YOUR GOAL
Write out the following listing's lines from the one with "Sc4In3N7 in Imm2, As_N" to the one with "BeCd4Te5 in I-4", exactly, with both included and no others.

LISTED RECORDS section start

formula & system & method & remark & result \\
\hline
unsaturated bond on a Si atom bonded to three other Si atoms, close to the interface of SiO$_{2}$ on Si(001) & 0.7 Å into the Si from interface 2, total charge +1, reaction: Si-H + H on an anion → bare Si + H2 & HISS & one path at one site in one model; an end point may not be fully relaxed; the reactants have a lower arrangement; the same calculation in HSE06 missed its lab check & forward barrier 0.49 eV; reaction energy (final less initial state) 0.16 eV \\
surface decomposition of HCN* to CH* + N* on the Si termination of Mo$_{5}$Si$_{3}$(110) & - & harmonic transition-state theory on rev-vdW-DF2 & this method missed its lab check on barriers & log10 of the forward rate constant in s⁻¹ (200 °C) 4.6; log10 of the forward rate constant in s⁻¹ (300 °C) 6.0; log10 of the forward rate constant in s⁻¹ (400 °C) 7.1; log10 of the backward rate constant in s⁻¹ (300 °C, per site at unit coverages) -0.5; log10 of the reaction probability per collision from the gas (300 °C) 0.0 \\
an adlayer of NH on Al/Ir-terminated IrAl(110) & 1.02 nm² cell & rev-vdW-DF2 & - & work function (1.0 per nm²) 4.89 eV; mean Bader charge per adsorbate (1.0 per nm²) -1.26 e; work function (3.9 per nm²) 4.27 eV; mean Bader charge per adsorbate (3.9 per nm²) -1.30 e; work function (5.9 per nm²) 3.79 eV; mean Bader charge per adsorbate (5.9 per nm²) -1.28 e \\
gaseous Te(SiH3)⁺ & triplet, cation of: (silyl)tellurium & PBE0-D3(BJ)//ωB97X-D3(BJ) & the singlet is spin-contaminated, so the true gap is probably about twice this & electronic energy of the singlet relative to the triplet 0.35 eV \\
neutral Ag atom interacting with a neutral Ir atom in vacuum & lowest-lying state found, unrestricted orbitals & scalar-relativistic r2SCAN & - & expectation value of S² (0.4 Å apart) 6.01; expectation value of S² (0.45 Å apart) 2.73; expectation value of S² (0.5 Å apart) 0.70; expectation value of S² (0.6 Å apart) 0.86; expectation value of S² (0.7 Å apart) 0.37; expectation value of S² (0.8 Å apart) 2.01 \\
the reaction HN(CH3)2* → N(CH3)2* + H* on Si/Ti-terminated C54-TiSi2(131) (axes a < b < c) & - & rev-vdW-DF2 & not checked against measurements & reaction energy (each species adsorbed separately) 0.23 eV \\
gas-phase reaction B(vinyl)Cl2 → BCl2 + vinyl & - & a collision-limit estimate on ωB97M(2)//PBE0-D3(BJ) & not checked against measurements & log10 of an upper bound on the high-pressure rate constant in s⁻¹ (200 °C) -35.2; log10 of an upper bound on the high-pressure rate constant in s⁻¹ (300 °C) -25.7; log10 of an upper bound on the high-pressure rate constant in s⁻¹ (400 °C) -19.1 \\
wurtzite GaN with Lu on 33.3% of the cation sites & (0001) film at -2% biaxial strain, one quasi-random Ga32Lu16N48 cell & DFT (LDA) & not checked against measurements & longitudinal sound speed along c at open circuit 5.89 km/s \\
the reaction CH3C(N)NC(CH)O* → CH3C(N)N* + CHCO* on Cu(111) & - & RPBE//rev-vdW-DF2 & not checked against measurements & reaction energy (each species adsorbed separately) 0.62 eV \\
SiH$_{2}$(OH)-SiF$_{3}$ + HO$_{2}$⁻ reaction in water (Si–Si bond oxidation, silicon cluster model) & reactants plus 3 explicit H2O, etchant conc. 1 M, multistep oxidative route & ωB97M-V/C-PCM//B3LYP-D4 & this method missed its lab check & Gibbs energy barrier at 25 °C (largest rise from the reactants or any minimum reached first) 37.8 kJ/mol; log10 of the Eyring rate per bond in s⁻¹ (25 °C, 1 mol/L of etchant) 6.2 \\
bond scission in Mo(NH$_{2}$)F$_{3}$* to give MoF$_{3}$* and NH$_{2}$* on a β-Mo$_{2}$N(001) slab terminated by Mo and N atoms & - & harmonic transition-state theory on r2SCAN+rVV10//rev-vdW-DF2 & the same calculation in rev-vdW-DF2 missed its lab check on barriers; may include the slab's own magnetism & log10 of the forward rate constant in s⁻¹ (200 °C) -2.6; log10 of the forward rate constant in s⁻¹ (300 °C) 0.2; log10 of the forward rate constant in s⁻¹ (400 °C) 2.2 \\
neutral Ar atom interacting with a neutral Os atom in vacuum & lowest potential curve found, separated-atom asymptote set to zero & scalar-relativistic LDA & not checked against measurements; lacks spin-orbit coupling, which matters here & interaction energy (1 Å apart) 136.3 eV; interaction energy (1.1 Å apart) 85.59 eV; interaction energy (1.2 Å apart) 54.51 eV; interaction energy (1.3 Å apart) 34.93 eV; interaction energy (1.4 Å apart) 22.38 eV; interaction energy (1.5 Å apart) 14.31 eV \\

LISTED RECORDS section end
LISTED RECORDS section start

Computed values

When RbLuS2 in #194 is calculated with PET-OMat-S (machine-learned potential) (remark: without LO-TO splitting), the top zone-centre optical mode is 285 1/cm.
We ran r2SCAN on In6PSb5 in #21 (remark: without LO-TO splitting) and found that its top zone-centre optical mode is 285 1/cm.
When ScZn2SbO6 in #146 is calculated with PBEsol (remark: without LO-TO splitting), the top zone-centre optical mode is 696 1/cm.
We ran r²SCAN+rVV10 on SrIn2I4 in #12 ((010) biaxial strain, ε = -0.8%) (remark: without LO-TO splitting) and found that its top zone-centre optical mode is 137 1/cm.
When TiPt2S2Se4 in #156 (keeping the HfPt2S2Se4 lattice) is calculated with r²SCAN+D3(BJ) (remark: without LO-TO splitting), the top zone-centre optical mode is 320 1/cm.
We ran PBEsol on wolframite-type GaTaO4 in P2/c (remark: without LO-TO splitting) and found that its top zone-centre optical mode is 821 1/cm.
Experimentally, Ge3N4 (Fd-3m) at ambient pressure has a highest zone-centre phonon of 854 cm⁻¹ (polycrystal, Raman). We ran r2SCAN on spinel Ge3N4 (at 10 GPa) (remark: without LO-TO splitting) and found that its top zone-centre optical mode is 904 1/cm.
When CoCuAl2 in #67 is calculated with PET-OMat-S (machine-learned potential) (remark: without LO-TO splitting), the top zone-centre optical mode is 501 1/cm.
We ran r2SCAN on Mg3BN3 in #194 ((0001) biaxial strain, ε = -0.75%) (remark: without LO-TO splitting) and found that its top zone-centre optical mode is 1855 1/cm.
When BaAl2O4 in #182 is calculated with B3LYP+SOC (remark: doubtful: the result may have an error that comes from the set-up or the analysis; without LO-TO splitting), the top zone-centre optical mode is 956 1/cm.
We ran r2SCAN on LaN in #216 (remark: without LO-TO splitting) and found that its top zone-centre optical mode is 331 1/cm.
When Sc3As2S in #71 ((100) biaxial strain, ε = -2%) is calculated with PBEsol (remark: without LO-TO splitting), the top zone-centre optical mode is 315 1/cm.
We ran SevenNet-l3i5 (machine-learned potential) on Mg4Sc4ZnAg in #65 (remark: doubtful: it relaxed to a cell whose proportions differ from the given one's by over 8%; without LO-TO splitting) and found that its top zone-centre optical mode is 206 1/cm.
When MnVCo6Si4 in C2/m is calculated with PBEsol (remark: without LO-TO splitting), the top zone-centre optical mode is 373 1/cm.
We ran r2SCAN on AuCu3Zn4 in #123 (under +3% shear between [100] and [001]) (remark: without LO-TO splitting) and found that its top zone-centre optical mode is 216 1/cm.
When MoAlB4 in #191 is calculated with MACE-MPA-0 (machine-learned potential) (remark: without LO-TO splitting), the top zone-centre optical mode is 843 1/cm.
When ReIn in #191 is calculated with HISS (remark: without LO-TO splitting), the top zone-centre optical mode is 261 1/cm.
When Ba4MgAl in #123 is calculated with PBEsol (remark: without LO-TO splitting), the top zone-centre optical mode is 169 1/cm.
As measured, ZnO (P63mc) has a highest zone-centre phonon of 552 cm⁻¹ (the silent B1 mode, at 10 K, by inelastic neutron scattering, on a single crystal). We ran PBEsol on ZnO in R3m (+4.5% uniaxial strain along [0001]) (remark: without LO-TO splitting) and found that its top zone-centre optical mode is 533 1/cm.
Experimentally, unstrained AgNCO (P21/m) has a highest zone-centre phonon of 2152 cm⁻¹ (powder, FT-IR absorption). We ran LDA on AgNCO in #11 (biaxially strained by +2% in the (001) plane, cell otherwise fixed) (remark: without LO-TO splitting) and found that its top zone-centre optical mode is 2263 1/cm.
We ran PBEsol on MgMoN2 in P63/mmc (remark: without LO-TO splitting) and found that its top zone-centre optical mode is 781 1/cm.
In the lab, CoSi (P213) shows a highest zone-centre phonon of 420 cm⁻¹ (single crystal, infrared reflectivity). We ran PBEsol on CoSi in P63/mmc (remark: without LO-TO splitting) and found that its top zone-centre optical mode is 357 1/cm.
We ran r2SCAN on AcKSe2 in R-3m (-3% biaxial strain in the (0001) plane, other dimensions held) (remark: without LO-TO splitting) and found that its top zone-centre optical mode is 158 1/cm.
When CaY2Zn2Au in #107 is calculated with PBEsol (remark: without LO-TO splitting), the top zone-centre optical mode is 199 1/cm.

LISTED RECORDS section end
LISTED RECORDS section start

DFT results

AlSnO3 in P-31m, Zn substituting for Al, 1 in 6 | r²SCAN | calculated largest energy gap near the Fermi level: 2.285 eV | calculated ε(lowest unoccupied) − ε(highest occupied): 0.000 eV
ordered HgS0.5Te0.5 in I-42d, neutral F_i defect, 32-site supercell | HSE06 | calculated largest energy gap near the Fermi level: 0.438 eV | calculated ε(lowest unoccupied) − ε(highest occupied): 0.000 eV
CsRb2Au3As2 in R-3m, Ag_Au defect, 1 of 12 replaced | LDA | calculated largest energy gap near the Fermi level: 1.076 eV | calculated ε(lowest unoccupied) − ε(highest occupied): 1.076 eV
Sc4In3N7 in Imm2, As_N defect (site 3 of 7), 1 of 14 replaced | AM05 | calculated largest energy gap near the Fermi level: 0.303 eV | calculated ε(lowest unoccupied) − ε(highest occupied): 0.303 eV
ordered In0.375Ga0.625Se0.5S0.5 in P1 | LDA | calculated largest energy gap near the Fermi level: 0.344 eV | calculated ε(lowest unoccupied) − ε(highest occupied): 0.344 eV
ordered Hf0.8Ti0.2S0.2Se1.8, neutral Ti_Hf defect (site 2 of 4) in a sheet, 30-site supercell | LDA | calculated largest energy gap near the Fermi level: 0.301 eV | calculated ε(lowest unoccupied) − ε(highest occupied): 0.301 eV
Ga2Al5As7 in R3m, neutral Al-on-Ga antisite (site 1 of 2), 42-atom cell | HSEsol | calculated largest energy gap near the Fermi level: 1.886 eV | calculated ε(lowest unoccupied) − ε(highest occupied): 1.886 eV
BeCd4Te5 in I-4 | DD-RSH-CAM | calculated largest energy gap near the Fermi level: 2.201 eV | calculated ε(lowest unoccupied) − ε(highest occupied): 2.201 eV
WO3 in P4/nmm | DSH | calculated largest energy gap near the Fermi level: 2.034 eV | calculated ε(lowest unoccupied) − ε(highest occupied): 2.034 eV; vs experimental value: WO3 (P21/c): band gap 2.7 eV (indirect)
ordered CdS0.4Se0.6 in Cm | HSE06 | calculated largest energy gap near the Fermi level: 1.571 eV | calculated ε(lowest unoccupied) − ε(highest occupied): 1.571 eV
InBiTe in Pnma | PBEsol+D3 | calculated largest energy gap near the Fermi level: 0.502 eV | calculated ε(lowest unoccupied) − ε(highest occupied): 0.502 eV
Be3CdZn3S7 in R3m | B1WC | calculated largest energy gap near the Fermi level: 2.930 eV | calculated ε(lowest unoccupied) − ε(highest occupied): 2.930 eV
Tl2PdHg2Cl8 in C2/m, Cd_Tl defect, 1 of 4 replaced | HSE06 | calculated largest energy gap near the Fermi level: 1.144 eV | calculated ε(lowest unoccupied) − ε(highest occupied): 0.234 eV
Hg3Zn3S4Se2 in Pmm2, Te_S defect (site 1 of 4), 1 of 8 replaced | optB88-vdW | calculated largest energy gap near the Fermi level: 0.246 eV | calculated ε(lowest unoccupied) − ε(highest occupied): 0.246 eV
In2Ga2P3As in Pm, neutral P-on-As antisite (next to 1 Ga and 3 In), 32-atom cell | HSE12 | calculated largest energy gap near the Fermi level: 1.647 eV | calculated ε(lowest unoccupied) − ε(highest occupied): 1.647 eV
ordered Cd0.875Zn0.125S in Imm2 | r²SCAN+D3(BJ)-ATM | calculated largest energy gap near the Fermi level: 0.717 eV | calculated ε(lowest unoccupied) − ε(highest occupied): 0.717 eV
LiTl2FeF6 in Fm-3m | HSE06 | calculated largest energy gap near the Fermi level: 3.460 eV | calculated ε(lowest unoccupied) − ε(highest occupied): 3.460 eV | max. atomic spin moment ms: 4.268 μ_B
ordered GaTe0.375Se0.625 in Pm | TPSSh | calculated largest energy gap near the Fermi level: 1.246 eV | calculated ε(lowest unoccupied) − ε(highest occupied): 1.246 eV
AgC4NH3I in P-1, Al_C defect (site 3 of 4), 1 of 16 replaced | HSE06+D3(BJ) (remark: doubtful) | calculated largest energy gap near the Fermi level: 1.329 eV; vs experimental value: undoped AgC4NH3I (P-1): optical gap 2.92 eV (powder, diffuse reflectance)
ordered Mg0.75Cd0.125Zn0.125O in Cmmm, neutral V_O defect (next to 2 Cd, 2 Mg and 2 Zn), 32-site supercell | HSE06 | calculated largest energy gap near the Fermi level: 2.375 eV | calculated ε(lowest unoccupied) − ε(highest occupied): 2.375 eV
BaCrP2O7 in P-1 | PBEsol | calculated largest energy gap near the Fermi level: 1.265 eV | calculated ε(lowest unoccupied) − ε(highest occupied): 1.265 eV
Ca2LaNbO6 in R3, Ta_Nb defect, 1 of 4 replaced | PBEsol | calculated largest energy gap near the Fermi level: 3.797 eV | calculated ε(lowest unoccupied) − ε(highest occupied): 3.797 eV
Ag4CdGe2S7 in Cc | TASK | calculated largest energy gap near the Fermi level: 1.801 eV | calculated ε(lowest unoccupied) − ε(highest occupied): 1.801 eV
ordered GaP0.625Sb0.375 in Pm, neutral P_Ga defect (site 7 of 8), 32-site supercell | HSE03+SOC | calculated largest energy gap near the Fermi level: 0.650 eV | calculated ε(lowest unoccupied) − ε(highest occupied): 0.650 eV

LISTED RECORDS section end

SOLUTION TO THIS PROBLEM
Sc4In3N7 in Imm2, As_N defect (site 3 of 7), 1 of 14 replaced | AM05 | calculated largest energy gap near the Fermi level: 0.303 eV | calculated ε(lowest unoccupied) − ε(highest occupied): 0.303 eV
ordered In0.375Ga0.625Se0.5S0.5 in P1 | LDA | calculated largest energy gap near the Fermi level: 0.344 eV | calculated ε(lowest unoccupied) − ε(highest occupied): 0.344 eV
ordered Hf0.8Ti0.2S0.2Se1.8, neutral Ti_Hf defect (site 2 of 4) in a sheet, 30-site supercell | LDA | calculated largest energy gap near the Fermi level: 0.301 eV | calculated ε(lowest unoccupied) − ε(highest occupied): 0.301 eV
Ga2Al5As7 in R3m, neutral Al-on-Ga antisite (site 1 of 2), 42-atom cell | HSEsol | calculated largest energy gap near the Fermi level: 1.886 eV | calculated ε(lowest unoccupied) − ε(highest occupied): 1.886 eV
BeCd4Te5 in I-4 | DD-RSH-CAM | calculated largest energy gap near the Fermi level: 2.201 eV | calculated ε(lowest unoccupied) − ε(highest occupied): 2.201 eV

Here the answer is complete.